The automotive industry faces pressure from buyers for more features with frequent updates while driving down system and development costs. As product life cycles decrease, time is of the essence to understand the latest feature trends, cost-effective component selections, and design solutions. This predicament has created an opportunity for innovation in electronic architecture design in many areas of the vehicle, not the least of which is the cockpit.
The central premise that has sustained for decades is that with a new electronic technology, comes an additional ECU. This progression of electronically controlled features created a scenario where many new vehicles today can have as many as 60 to 100, or even more, distinct ECUs in the vehicle. This drives up hardware and software costs, complicates operations, increases engineering complexity, slows down time-to-market availability, and makes the vehicle heavier with each additional ECU.

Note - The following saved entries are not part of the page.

Compound & Space group & System & Functional & Remark & Result & observed \\
\hline
RbAuH$_3$ & I4/mmm, No. 139 & - & PBEsol & - & average high-frequency dielectric constant 6.285; direction-averaged n(0) 2.507; double refraction (n$_e$ − n$_o$) -0.361 & - \\
SnGeSeTe & P4mm, No. 99 & - & HSE06 & - & E$_{form}$ -0.2 eV per atom & - \\
BeZn3Te4 & I-42m & -2% biaxial strain in the (001) plane & OFR2 & - & calculated lowest direct band-gap energy E$_{dir}$ 2.103 eV & - \\
Cd$_2$Ga$_2$O$_5$ & R3m, No. 160 & - & DD-r²SCANH & - & calculated bandgap 1.9 eV & - \\
La2GaSi2Ge & P-6m2 & on the lattice of La2GaAl2Ge & PBEsol & - & product of resistivity and electron mean free path along the c direction 19.52 10⁻¹⁶ Ω m² & - \\
Sc$_4$Se$_4$TeS & C2/m, No. 12 & - & SevenNet-0 (machine-learned potential) & - & v$_t$ (polycrystal) 2.310 km/s; Debye temperature derived from elastic moduli 260.1 K & - \\
PtPbPO6 & P312 & on the lattice of PtPbAsO6 & optB88-vdW & - & electronic DOS in a window of about ±0.2 eV centered on the Fermi energy 0.765 states/eV per atom & - \\
Ca$_2$Pd$_3$Si & R$\bar{3}$m, No. 166 & - & PBEsol & - & product of resistivity and electron mean free path in the ab plane 29.35 10⁻¹⁶ Ω m²; product of resistivity and electron mean free path along the c direction 13.44 10⁻¹⁶ Ω m²; ν$_{VRH}$ 0.325; speed of sound (longitudinal, polycrystalline) 4.972 km/s; v$_t$ (polycrystal) 2.530 km/s; Debye temperature derived from elastic moduli 323.6 K & - \\
WMoSi2C4 & P3m1 & +2% uniaxial strain along [0001] & HSE06 & - & electronic DOS in a window of about ±0.2 eV centered on the Fermi energy 0.255 states/eV per atom; strain energy per atom 6.576 meV/atom; uniaxial stress (+ tensile, − compressive) 9.332 GPa & - \\
ZrGe$_2$O$_6$ & P$\bar{3}$1m, No. 162 & - & WC & - & volume 10 Å^3/atom & - \\
Zn$_2$Al & P$\bar{3}$m1, No. 164 & - & PBEsol & doubtful & Fermi-surface average of v$_F$ 12.29 10⁵ m/s; direction-averaged ρλ 8.296 10⁻¹⁶ Ω m²; product of resistivity and electron mean free path along the c direction 10.25 10⁻¹⁶ Ω m² & - \\
ZrTaSnSe$_6$ & P3m1, No. 156 & - & HSE12s+SOC & - & calculated bandgap 0.0 eV & - \\
Sr3SeTe2 & P-3m1 & - & PET-MAD-S 1.6 (machine-learned potential) & - & E$_{form}$ -2.2 eV per atom & - \\
CsH$_2$I & Pmmn, No. 59 & - & PBEsol+D3 & - & volume 29 Å^3/atom & - \\
tantalum digermanide (TaGe$_2$) & P4/nmm, No. 129 & - & rSCAN & - & electronic DOS in a window of about ±0.2 eV centered on the Fermi energy 0.347 states/eV per atom; total-energy difference E − E_P6222 70.06 meV/atom & - \\
MgZnAl & Imma & - & HSE06 & - & E$_{form}$ 0.0 eV per atom & - \\
TaSi$_2$C$_3$ & P3m1, No. 156 & under uniaxial strain of -1% in the [0001] direction & HSEsol & - & volume 11 Å^3/atom & - \\
In$_3$P$_2$As & P$\bar{3}$m1, No. 164 & under uniaxial strain of +1% in the [0001] direction & r2SCAN & - & lattice constant a 3.908 Å; c-axis lattice parameter 9.778 Å; volumetric mass density 6.180 g/cm^3; avg. NN distance r$_{NN}$ 2.760 Å; minimum distance from P to its nearest neighbors 2.735 Å; maximum first-shell P–neighbour separation r$_{max}$ 2.768 Å & - \\
InGaSTe & Pm, No. 6 & -1% isotropic strain within the (001) plane & PBEsol & - & lowest zone-center optical phonon frequency (negative if imaginary) 37.89 cm⁻¹ & - \\
Sr$_2$AuAl & R3m, No. 160 & - & PET-OMat-S (machine-learned potential) & - & incompressibility 19 GPa & - \\
K$_2$PdO$_2$ & Cmc2$_1$, No. 36 & - & PBEsol & - & static k value 9 & - \\
Cu2SnS3 & Imm2 & - & HSEsol & - & volume 20 Å^3/atom & Cu2SnS3 (Cc): volume = 20.06 Å³/atom (293 K, diffraction) \\
MgGaAsO & Pca21 & - & PBEsol & doubtful & average high-frequency dielectric constant 8.822; direction-averaged n(0) 2.970 & - \\
Ta$_5$Co & C2/m, No. 12 & - & PBEsol+DMFT & - & calculated bandgap 0.0 eV & - \\
TaAs2 & P6422 & - & PBEsol & without LO-TO splitting & ω$_{max}$(Γ) 214 cm⁻¹ & TaAs2 (monoclinic, C2/m): highest zone-centre phonon = 286.3 cm⁻¹ (single crystal, 10 K, polarized Raman scattering) \\
Nb$_2$Ga & I4/mmm, No. 139 & - & WC & - & electronic DOS in a window of about ±0.2 eV centered on the Fermi energy 0.987 states/eV per atom; Fermi-surface average of v$_F$ 2.892 10⁵ m/s & - \\
ScZrRuCu & P4mm & - & MACE-MPA-0 (machine-learned potential) & - & elastic modulus C$_{44}$ 43.95 GPa; ν$_{VRH}$ 0.317; speed of sound (longitudinal, polycrystalline) 4.981 km/s; v$_t$ (polycrystal) 2.576 km/s; Debye temperature derived from elastic moduli 332.0 K & - \\
CrB-type zirconium monosilicide & - & +2% isotropic strain within the (010) plane & WC & - & calculated bandgap 0.0 eV & unstrained ZrSi (B27, Pnma): band gap = 0 eV (metallic, no gap) \\
CuC$_2$NH$_2$Br & P$\bar{1}$, No. 2 & -1.2% isotropic strain within the (010) plane & HSE06+D3(BJ) & - & lowest zone-center optical phonon frequency (negative if imaginary) 45.46 cm⁻¹ & - \\
Cs2TeN2 & R-3m & - & r2SCAN & - & calculated lowest direct band-gap energy E$_{dir}$ 1.588 eV & - \\
Mg$_4$Mn$_4$Si$_3$Ge & I4mm, No. 107 & +1.5% [110] uniaxial strain, lateral dimensions fixed & PBEsol & not the ground state; without LO-TO splitting & ω$_{max}$(Γ) 370 cm⁻¹ & - \\
Cu2AlGaS2Se2 & C2 & - & PBEsol+U & - & CuAlSSe–CuGaSSe mixing energy (I212121 endmembers as reference) 1.129 meV/atom & - \\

This is true not only for the cockpit environment but also for various other areas within the vehicle. The industry as a whole is experiencing a consolidation of ECUs in ADAS and safety, body, chassis, and emissions controllers.
In the future, IHS Markit anticipates that vehicles will rely on about 10 dedicated domain controllers that manage each of the major electronics systems in the car.

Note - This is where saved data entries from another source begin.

* NbRhTe2 in P21/c: r2SCAN+rVV10 energy of formation -0.51 eV per atom
* CrTa4S8 in P63/mmc: DFT-r2SCAN states at the Fermi level per eV per atom of its element (Cr 3d) 0.25, states at the Fermi level per eV per atom of its element (Ta 5d) 0.48, states at the Fermi level per eV per atom of its element (S 3p) 0.066
* CuMgRhF6 in P42nm: DFT-r2SCAN field gradient Vzz (Cu) -2.02 ×10²¹ V/m², field gradient's asymmetry (Cu) 0.74, quadrupole coupling size (Cu) 10.8 MHz, highest NQR line (Cu) 5.85 MHz, field gradient Vzz (Mg) 0.72 ×10²¹ V/m², field gradient's asymmetry (Mg) 0.36
* triclinic C$_{18}$H$_{20}$MnN$_4$O$_6$S$_2$ in P$\bar{1}$: r2SCAN+rVV10 volume 9.9 Å³ per atom
* BaAl2(P2O7)2 in P-1: DFT-r2SCAN quadrupole coupling size (Al) 1.29 MHz, highest NQR line (Al) 0.384 MHz
* triclinic Cs$_2$HgB$_9$Se$_9$ in P$\bar{1}$: r2SCAN shifted to the HSE06 gap onset of direct absorption at 1 per μm 3.15 eV, computed onset above band gap 0.29 eV, onset of direct absorption at 10 per μm 3.43 eV, direct absorption at 589 nm 0.00 per μm, efficiency of an ideal solar cell 0.5 μm thick by direct absorption 3.1 %
* trigonal Ir$_2$ZnSn$_2$ in P$\bar{3}$m1: DFT-r2SCAN shear modulus 58.2 GPa, Young's modulus 156 GPa, Poisson ratio 0.34, density 12.6 g/cm³, hydrostatic bulk modulus 159 GPa, universal anisotropy index 0.30
* orthorhombic BaRu$_3$Sn$_6$ in Cmcm: DFT-r2SCAN field gradient Vzz (Ba) 4.42 ×10²¹ V/m², field gradient's asymmetry (Ba) 0.95, quadrupole coupling size (Ba) 25.2 MHz, highest NQR line (Ba) 14.4 MHz
* tetragonal CoPO$_4$ (cobalt(III) phosphate) in I$\bar{4}$: r2SCAN+U energy above hull 63 meV/atom, density 2.78 g/cm³
* orthorhombic Sc$_4$Al$_3$Sn in Pmm2: DFT-r2SCAN mean interband ε2 from 800 to 2500 nm 25
* SrAl2As2O7 in R32: r2SCAN shifted to the HSE06 gap refractive index at 589 nm (across c) 1.78, refractive index at 589 nm (along c) 1.69
* monoclinic BaLaCoO$_4$ in Cm: r2SCAN+U plasma frequency 2.08 eV, rms Fermi velocity 4.41 ×10⁵ m/s, resistivity times mean free path 51.2 ×10⁻¹⁶ Ω m², lowest plasma frequency 0.59 eV, highest plasma frequency 2.52 eV, resistivity times mean free path along best axis 35.0 ×10⁻¹⁶ Ω m²
* orthorhombic Ca$_2$Zn$_5$In in Cmcm: DFT-r2SCAN states at the Fermi level per eV per atom of its element (Ca 3d) 0.65, states at the Fermi level per eV per atom of its element (Zn 3d) 0.008, states at the Fermi level per eV per atom of its element (In 5s) 0.029, states at the Fermi level per eV per atom of its element (In 5p) 0.72
* monoclinic Tl$_2$Ba$_2$AgO$_6$ in C2/m: DFT-r2SCAN quadrupole coupling size (Ba) 14.8 MHz, highest NQR line (Ba) 7.81 MHz
* tetragonal Sr$_3$BiTe$_4$ in I4/mmm: r2SCAN+rVV10 electrons per atom (filled shells, Bi 6s) 2.0, band centre from the Fermi level (filled shells, Bi 6s) -11.51 eV, electrons per atom (filled shells, Bi 6p) 2.9, electrons per atom (filled shells, Te 5s) 1.8, band centre from the Fermi level (filled shells, Te 5s) -11.64 eV, electrons per atom (filled shells, Te 5p) 5.1
* orthorhombic CaPdAg$_2$ in Cmcm: DFT-r2SCAN resistivity times mean free path along worst axis 21.6 ×10⁻¹⁶ Ω m²
* monoclinic CuUI$_6$ in C2: r2SCAN+rVV10 energy of formation -0.74 eV per atom
* monoclinic Co$_3$Ni$_2$Pt$_2$ in C2/m: DFT-r2SCAN magnetisation 1.10 T, spin polarisation at Fermi level -68 %
* RbAgMn2Br8 in P-3: r2SCAN+U+rVV10 field gradient Vzz (Mn) -0.39 ×10²¹ V/m², field gradient's asymmetry (Mn) 0.00, quadrupole coupling size (Mn) 3.11 MHz, highest NQR line (Mn) 0.934 MHz
* trigonal Cs$_3$RbCd$_2$F$_9$ in P$\bar{3}$m1: DFT-r2SCAN states at the Fermi level per eV per atom of its element (Cd 4d) 0.40, states at the Fermi level per eV per atom of its element (F 2p) 0.36
* tetragonal Ba$_2$Pt$_3$CuSi$_4$ in P$\bar{4}$m2: DFT-r2SCAN field gradient Vzz (Ba) 2.78 ×10²¹ V/m², field gradient's asymmetry (Ba) 0.42, quadrupole coupling size (Ba) 15.9 MHz, highest NQR line (Ba) 8.17 MHz, field gradient Vzz (Cu) 1.07 ×10²¹ V/m², field gradient's asymmetry (Cu) 0.00
* Y4PtS3 in Cmmm: DFT-r2SCAN permittivity at 633 nm (ε1) 1.7, permittivity at 633 nm (ε2) 6.5
* monoclinic Rb$_2$VSe$_5$ in C2: r2SCAN+rVV10 quadrupole coupling size (V) 6.28 MHz, highest NQR line (V) 1.34 MHz
* rhombohedral Ca$_3$YAl$_8$ in R3m: DFT-r2SCAN mean Bader charge (Ca) 1.26 e, mean Bader charge (Y) 1.43 e, mean Bader charge (Al) -0.65 e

An ADAS domain controller, for example, comprises hardware, domain-specific middleware, and a software toolset needed to develop machine-learning and deep-learning algorithms for autonomous driving applications that can support integration of data from cameras, radars, and lidar sensors.
Chassis domain controllers, on the other hand, allow for fusion of inertia sensor signals to coordinate vehicle stability control, semi-active suspension, and drivetrain applications.
The CDC introduces a new automotive electrical network architecture from a hardware standpoint, but the hope is that it will also put forward a robust foundation for the software evolution that the car industry is dealing with, i.e., remote software updates, cybersecurity, data monetization, and software-based recall issues, among others.
In summary, an opportunity or requirement presented itself for a consolidation of these electronic components into fewer but larger, higher-powered ECUs that can handle multiple operating systems. These domain ECUs consist of powerful SoCs, memory chips, sensors, and software that replace multiple small ECUs.